3.1 Centerline Velocity Decay

In Fig. 4, normalized centerline velocity decay is shown for all the nozzles at NPR = 4.01. From the figure, it is evident that velocity is decaying at a faster rate for the three-lobed nozzle compared with the other cases. On the contrary, the shock strength in the potential core shows a different trend. The peaks and valleys in the near field of the jet (<5D) shed information regarding the shock strength. Analyzing the magnitude between peaks and valleys for all the cases, six-lobed nozzle is found to have a potential core with lower shock strength compared with other cases. However, the shock cell spacing is comparative in the lobed nozzle than in the conical nozzle. As told earlier, for a similar exit area, the penetration of lobe tip in the case of three-lobed nozzle is larger than the six-lobed nozzle (by 30%).

Fig. 4
figure 4

(a) Turbulent intensity variation along the centerline for different lobed nozzles and conical nozzle; (b) Turbulent intensity variation along the transverse section (x/D = 10) for different lobed nozzles and conical nozzle (conditions: NPR = 4.01; Md = 2.0; flow is from left to right)

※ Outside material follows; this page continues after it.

Machine-learning estimates for real and hypothetical materials

ML-r2SCAN meta-GGA gives monoclinic AlZn₁₁Ga₁₁Cu₂Si (C2/m) an interband part of Im ε(ω) at a photon energy of 2 eV of 32. ML-r2SCAN meta-GGA gives orthorhombic Zr₃TiC (Cmcm) an interband part of Im ε(ω) at a photon energy of 2 eV of 19. ML-r2SCAN meta-GGA gives Co6Ni4Ge5 (Im-3) an interband part of Im ε(ω) at a photon energy of 2 eV of 19. ML-r2SCAN meta-GGA predicts that hexagonal Rh₆ZnAs₄ (P6̄m2) has an interband part of Im ε(ω) at a photon energy of 2 eV of 20. ML-r2SCAN meta-GGA gives orthorhombic ZrAl₅ (Cmmm) an interband part of Im ε(ω) at a photon energy of 2 eV of 30. ML-r2SCAN meta-GGA gives tetragonal Y₂Ir₄AlGe₃ (P4̄m2) an interband part of Im ε(ω) at a photon energy of 2 eV of 16. ML-r2SCAN meta-GGA gives orthorhombic Sr₂Ni (Pnma) an interband part of Im ε(ω) at a photon energy of 2 eV of 12. ML-r2SCAN meta-GGA gives Ba5Pd6Cu (C2/m) an interband part of Im ε(ω) at a photon energy of 2 eV of 12. ML-r2SCAN meta-GGA predicts that tetragonal Ga₄Ru₅Bi (P4/mmm) has an interband part of Im ε(ω) at a photon energy of 2 eV of 13. ML-r2SCAN meta-GGA predicts that La6BiAs2O3 (C2/m) has an interband part of Im ε(ω) at a photon energy of 2 eV of 3.8. ML-r2SCAN meta-GGA gives V14RhSn (Cmmm) an interband part of Im ε(ω) at a photon energy of 2 eV of 24. ML-r2SCAN meta-GGA gives tetragonal Mg₄PtMn₃ (P4/mmm) an interband part of Im ε(ω) at a photon energy of 2 eV of 16. ML-r2SCAN meta-GGA gives monoclinic Cu₅Au₅Sn₂ (C2/m) an interband part of Im ε(ω) at a photon energy of 2 eV of 12. ML-r2SCAN meta-GGA gives rhombohedral SrPtNi₂ (R3m) an interband part of Im ε(ω) at a photon energy of 2 eV of 13. ML-r2SCAN meta-GGA gives tetragonal Sr₂Pt₃ZnGa₄ (P4̄m2) an interband part of Im ε(ω) at a photon energy of 2 eV of 15. ML-r2SCAN meta-GGA predicts that rhombohedral Ca₃Ta₃NaN₈ (R3̄m) has an interband part of Im ε(ω) at a photon energy of 2 eV of 2.4.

3.2 Turbulent Intensity (TI)

Turbulent intensity (TI) variations along the centerline and the transverse sections provide information regarding the mixing aspects and jet spreading. In Fig. 5a, the centerline TI variations for different nozzles are plotted. Along the jet direction, due to the interaction of the inner shear layer with the potential core and the turbulence production due to the shocks, TI increases. Due to higher shock strength in the conical nozzle, the TI fluctuates between 1% and 5% till 8D and gradually increases to 11% at 11D. However, in the case of three-lobed nozzle, the increment in TI is observed from 6D onward and reaches to a maximum of 14% at 11D. This again justifies the argument made in Sect. 3.1. Figure 5b yields information regarding the jet spread at [x/D] = 10. There is a prominent asymmetry in the jet spread (almost by 70%) from the axis line for three-lobed nozzle owing to its asymmetry on the lobe placement in the considered cross section. Except for conical nozzle, lobed nozzles have a comparable jet spread.

Fig. 5
figure 5

Normalized centerline velocity decay observed in different nozzles; (a) Three-lobed nozzle; (b) Four-lobed nozzle; (c) Six-lobed nozzle; (d) conical nozzle (conditions: NPR = 4.01; Md = 2.0; flow is from left to right)

3.3 Mass Efflux

To comment on the momentum transferred from the primary flow to the entrained ambient flow for different lobed nozzles, an imaginary tube of diameter 1D is considered, and the ratio of the mass flow rate (ω) is calculated at five different sections. Irrespective of the radial velocity profile obtained for different nozzles, the analysis is carried out to emphasize the influence of lobe numbers qualitatively. From Fig. 6, in the near field, due to higher shock strength, there will be a mass deficient in conical nozzle flows and hence the fluctuations in the trend. But considering the values downstream, it can be seen that the lobed nozzles are effective in transferring the momentum to the entrained secondary fluid. In the considered experiments, the three-lobed nozzle loses ω rapidly by 40% than the conical nozzle. Also, the six-lobed nozzle is observed to lose ω by only 25%. It once again confirms the influence of the lobe tip penetration on the jet spread and mixing. The penetration of the lobe tip plays a prominent role as it dictates the strength of the generated streamwise vortices.

Fig. 6
figure 6

Variation of mass flux inside the imaginary tube of 1D diameter for different lobed nozzles and conical nozzles. The representation is aimed to qualitatively figure out the effect of the number of lobes through the mass transfer on the jet spread and fluid mixing (conditions: NPR = 4.01; Md = 2.0; flow is from left to right)

4 Conclusions

Experiments are carried out for a different number of lobes in the ESTS lobed nozzle, and they are compared with the conical nozzle. 2D-PIV measurements are carried out, and the velocity field is used to compare the kinematics of the considered nozzles. Three-lobed nozzle shows better mixing and spreading characteristics owing to the higher penetration length of the lobe tip than the other nozzle. Further studies in terms of the streamwise vorticity generation and different operating conditions are underway.